The storage management challenge
Capturing and storing this increasing volume of data is extraordinarily taxing on IT departments. Whether businesses know it or not, the cost of storing and keeping data is one of the heaviest burdens on a company’s infrastructure resources. These costs extend beyond the monetary price of a data storage system. Physically, the data explosion sucks power in data centers more than ever before. Data growth also slows system processes and forms outage windows, creating situations ranging from inconvenienced users to total system shutdowns.
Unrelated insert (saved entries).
Tetragonal Ta5Nb5Si6 from first principles

The starting structure is that of Ta5Si3 (I4/mcm), with half of the Ta replaced by Nb in one ordered arrangement.

VASP relaxed the cell in PBE, with PBE PAW potentials (Si, Nb_sv, Ta_pv), a 450 eV cutoff, Gaussian smearing of 0.1 eV. A copy was also relaxed with the machine-learned potential MACE-MPA-0.

Computing times, on virtual CPUs of a shared server
Method | k-points | One run
PBE (VASP) | 7×7×7 | 3.9 min on 16 CPUs
MACE-MPA-0 | n/a | under 1 s on 1 CPU
One run is the wall time to compute the 16-atom cell from scratch, at fixed geometry with those k-points, plus any analysis of its bands, orbitals and charges, which differs between methods.

The density of states is a broadened average over interpolated bands, and can be 20% or more from the value at the Fermi level itself. The k-mesh alone can make changes of about 3% in the density of states, so its trend here is hardly resolved.

The crystal is tetragonal (I-4). Its primitive cell in extended XYZ format, in Å:
16
Lattice="3.288 -3.288 5.9616 -3.288 3.288 5.9616 -3.288 -3.288 -5.9616" pbc="T T T"
Si -4.143 -0.851 0.001
Si -2.437 -0.855 5.96
Si -0.851 -2.433 -0.001
Si 0.855 -2.437 5.963
Si 0 0 8.946
Si 0 0 2.977
Nb -1.094 -4.377 -1.774
Nb -2.194 1.089 4.187
Nb -1.089 -2.194 7.736
Nb -2.199 -1.094 1.774
Nb 0 0 0
Ta -2.208 -1.085 -1.794
Ta -2.203 1.08 7.755
Ta -1.08 -2.203 4.168
Ta -1.085 -4.368 1.794
Ta 0 0 5.962

Formation energy (eV/atom): PBE gives −0.653, MACE-MPA-0 gives −0.665
Volume per atom (Å³): PBE gives 16.11, MACE-MPA-0 gives 15.98
Bulk modulus (GPa): MACE-MPA-0 gives 259
Density of states within 0.4 eV of E_F (states/eV per atom): PBE gives 0.40

It has no band gap in PBE, and the states at the Fermi level are mainly Nb d and Ta d.

At 0 K, MACE-MPA-0 finds no imaginary vibration at the zone centre.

Crystal record: In2S2Se (P-3m1)

This crystal was modelled from Sc2S2Se (P-3m1; itself a randomly generated crystal) by replacing Sc by In.

PBE+D3(BJ): plane-wave DFT (our DFT code), gave the structure
r2SCAN+rVV10: meta-GGA DFT (VASP), at the PBE+D3(BJ) geometry

Computing times, on virtual CPUs of a shared Intel Xeon (Granite Rapids) server
Method | k-points | One run
PBE+D3(BJ) (our DFT code) | 11×11×4 | 49 s on 1 CPU
r2SCAN+rVV10 (VASP) | 11×11×4 | not given
HSE03 (our DFT code) | 6×6×2 | 2.8 min on 1 CPU
One run is the wall time to compute the 5-atom cell from scratch, at fixed geometry with those k-points, plus any analysis of its bands, orbitals and charges, which differs between methods.

A machine-learned potential finds that this structure, once disturbed, distorts and gains at least 223 meV per atom. The density of states is a broadened average over interpolated bands, and can be 20% or more from the value at the Fermi level itself. The formation energy's elemental references include the S8 molecule.

The crystal is trigonal (P-3m1). Its primitive cell in extended XYZ format, in Å:
5
Lattice="3.9679 0 0 -1.984 3.4363 0 0 0 9.926" pbc="T T T"
S 1.984 1.145 1.401
S 0 2.291 8.525
In 0 0 7.435
In 0 0 2.491
Se 0 0 4.963

Property | PBE+D3(BJ) | r2SCAN+rVV10
Formation energy (eV/atom) | −0.355 | n/a
Volume per atom (Å³) | 27.07 | n/a
Density of states at E_F (states/eV per atom) | 0.35 | 0.20
Highest phonon at Γ (cm⁻¹) | 291 | n/a

It has no band gap in PBE+D3(BJ).

At 0 K, PBE+D3(BJ) finds it unstable, with imaginary vibration at the zone centre (down to 125i cm⁻¹).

Orthorhombic AgInCuSn from first principles

The starting structure is that of Ag3Sn (Pmmn), with 1/3 of the Ag replaced by Cu and 1/3 of the Ag replaced by In in one ordered arrangement.

Structure relaxed by PBEsol in the program GPAW. Relaxed separately: the machine-learned potential SevenNet-l3i5.

Computing times, on virtual CPUs of a shared server
Method | k-points | Work | Runs | Total CPU time
r2SCAN+rVV10 (VASP) | 6×5×1 or 10×7×6 | 3 cells of 8 to 12 atoms, fixed geometry | 11 | 14 h
This crystal was computed as one of a series. A total includes any relaxation, mostly from another method's geometry, and further runs for band edges, spin states, other properties or references, whose cells and meshes can differ.

The density of states is a broadened average over interpolated bands, and can be 20% or more from the value at the Fermi level itself.

The crystal is orthorhombic (Pmn21). Its primitive cell in POSCAR format:
AgInCuSn
1.0
4.1053 0 0
0 5.3406 0
0 0 7.2252
Cu Ag In Sn
2 2 2 2
Direct
0 0.0585 0.7496
0.5 0.9415 0.2496
0.5 0.7385 0.7451
0 0.2615 0.2451
0.5 0.272 0.9631
0 0.728 0.4631
0 0.7404 0.0422
0.5 0.2596 0.5422

Property | Method and value
Formation energy (eV/atom) | PBEsol gives 0.072, SevenNet-l3i5 gives 0.058
Volume per atom (Å³) | PBEsol gives 19.80, SevenNet-l3i5 gives 21.02
Bulk modulus (GPa) | SevenNet-l3i5 gives 59
Density of states at E_F (states/eV per atom) | PBEsol gives 0.36

It has no band gap in PBEsol.

At 0 K, SevenNet-l3i5 finds no imaginary vibration in a supercell of 32 atoms. In PBEsol it is unstable against its elements.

As expensive as it is, however, companies cannot afford not to capture these huge volumes of data, for while Big Data promises huge business advantage to those who harness it, the dark side is that those who do not will face an increasing competitive disadvantage. Big Data and associated IT trends like mobile are disrupting most markets, and companies have no choice but to invest and change as fast as they can just to stay where they are.
To meet these challenges, CIOs need to pivot their data management strategies and turn to Big Data solutions to cut costs and improve application performance. Semiconductor technology now allows massive amounts of data to be stored at lower costs. Virtualization allows data to be stored with extraordinary efficiency through scalable platforms like Apache Hadoop.
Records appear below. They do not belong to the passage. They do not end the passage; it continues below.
Monoclinic Li2In2TeSe3 from first principles

This crystal was built from AgInTe2 (I-42d) by replacing 75% of the Te by Se in an ordered pattern, then replacing Ag by Li.

r2SCAN: meta-GGA DFT (our DFT code), gave the structure
HSE06: hybrid DFT (our DFT code), relaxed for itself
PBEsol: plane-wave DFT (our DFT code), relaxed for itself

Computing times, on virtual CPUs of a shared AMD EPYC server
Method | k-points | One run
r2SCAN (our DFT code) | 6×6×6 | 3.3 min on 1 CPU
PBEsol (our DFT code) | 6×6×6 | 94 s on 1 CPU
LAK (VASP) | 6×6×6 | not given
SCAN+rVV10 (VASP) | 6×6×6 | not given
HSE06 (our DFT code) | 3×3×3 | 2.2 min on 1 CPU
B1WC (VASP) | 3×3×3 | not given
One run is the wall time to compute the 8-atom cell from scratch, at fixed geometry with those k-points, plus any analysis of its bands, orbitals and charges, which differs between methods. Semilocal runs correct the energies, forces and stresses of HSE06 (our DFT code) for a coarse k-mesh, and a single run's time leaves them out.

Spin-orbit coupling is left out of the properties listed below, though the crystal holds Te. The HSE06 k-mesh is coarse, which can put its gap about 0.05 eV off.

The crystal is monoclinic (C2). Its primitive cell in fractional coordinates:
a, b, c = 7.412, 7.338, 7.412 Å; α, β, γ = 130.52°, 131.67°, 71.87°
Li 0.755 0.22 0.4966
Li 0.0265 0.03 0.035
In 0.2374 0.7557 0.496
In 0.4903 0.4943 0.9817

Advanced data storage management is vital to controlling these costs. According to Information Lifecycle Management frameworks, only data that is less than 18 months old is considered current. This is the data that should be stored in memory or tier 1 storage. For easy access, the rest must be put in a nearline repository.
Experts agree that as much as 80 percent of production data in ERP, CRM, file servers, and other mission-critical applications may not be in active use, and both structured and unstructured data become less active as they age. Large amounts of inactive data stored online for too long reduces the performance of production applications, increases costs, and creates compliance challenges.
However, storage mechanisms alone aren’t enough. You can place Big Data in a repository, but its true value is only realized when structure and analytics are added. Historical data is important to document regulatory compliance and for analysis of market trends.
Big Data technologies like Hadoop offer low-cost bulk storage alternatives to storing inactive enterprise data online. By moving inactive data to nearline storage, application performance is improved and costs are reduced as active data set sizes are reduced, making workloads more manageable. Universal data access is maintained by analytics applications, structured query and reporting, or just simple text search.
Big data and this new enterprise blueprint enable organizations to increase the value of their data. Enterprise data warehouse (EDW) and analytics applications leverage Big Data for better described views of critical information. As a low-cost data repository to store copies of enterprise data, Hadoop is an ideal platform to stage critical enterprise data for later use by EDW and analytics applications. Businesses today face an exciting new world of possibilities. Advanced data management that provides the right data at the right time, at the least cost, is the necessary foundation for success in this brave new world.